Many of the pieces in this show, she says, explore the question “What does it mean to use a beaded surface instead of a canvas?” These works are composed of squares and rectangles of woven white beads on which Lou has created ethereal, cloud-like forms by adding thick daubs of oil paint or by smashing areas of the beads with a hammer to expose the underlying paint-stained matrix of threads.
The skylit space is devoted to one such piece, the 50-by-23-foot The Clouds, which was recently shown at the 21st Biennale of Sydney. The mezzanine-level balcony offers a good view of its upper rows, marked by splashes of vibrant color. The room, Lou says, “has so much natural light — it passes across the walls, and you can look up and see an actual cloud.”
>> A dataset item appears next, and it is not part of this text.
DFT results

r2SCAN+rVV10//rev-vdW-DF2 predicts that the elementary step Si(CH₃)₂* + * → SiCH₃* + CH₃* on Mo(110) (remark: the same calculation in rev-vdW-DF2 missed its lab check) has an intrinsic activation energy of the surface step, from the adsorbed reactant of 0.22 eV.

rev-vdW-DF2 gives the reaction SiH(CH3)3* → SiH(CH3)2* + CH3* on Ru(0001) precovered with 11.8 Si per nm² (1.02 nm² cell) (remark: this method missed its lab check on clean surfaces' barriers; the surface itself rearranges; the layer rearranges into a lower form than its reference; the barrier may be too high, as the path starts above the reactants' lowest state; counts from the reactant's rearranged layer; the top may be too high, as its layer is in a higher form than the reactant's) an intrinsic activation energy of the surface step, from the adsorbed reactant of 1.35 eV.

The show also includes two ink drawings depicting clusters of tiny circles that look very much like beads, but in two dimensions. A film about these works is being shown in the basement-level black box. Lehmann Maupin’s West 22nd Street location (which the gallery rented while its new space was under construction and is keeping for now) is showing several pieces from Lou’s “Terra” series, sculptural works made of beads stitched together, which seem to take on lives of their own. In this recent body of work, “you see my hand,” Lou says. “I’m using the history of my practice, but on top of it is a looser, more spontaneous gesture.”
Maupin and Lehmann are delighted not just with the space but also with the synergy between the architecture and the art installed in it. “We love the flow of the space,” Maupin says, “and the way there are so many different experiences.”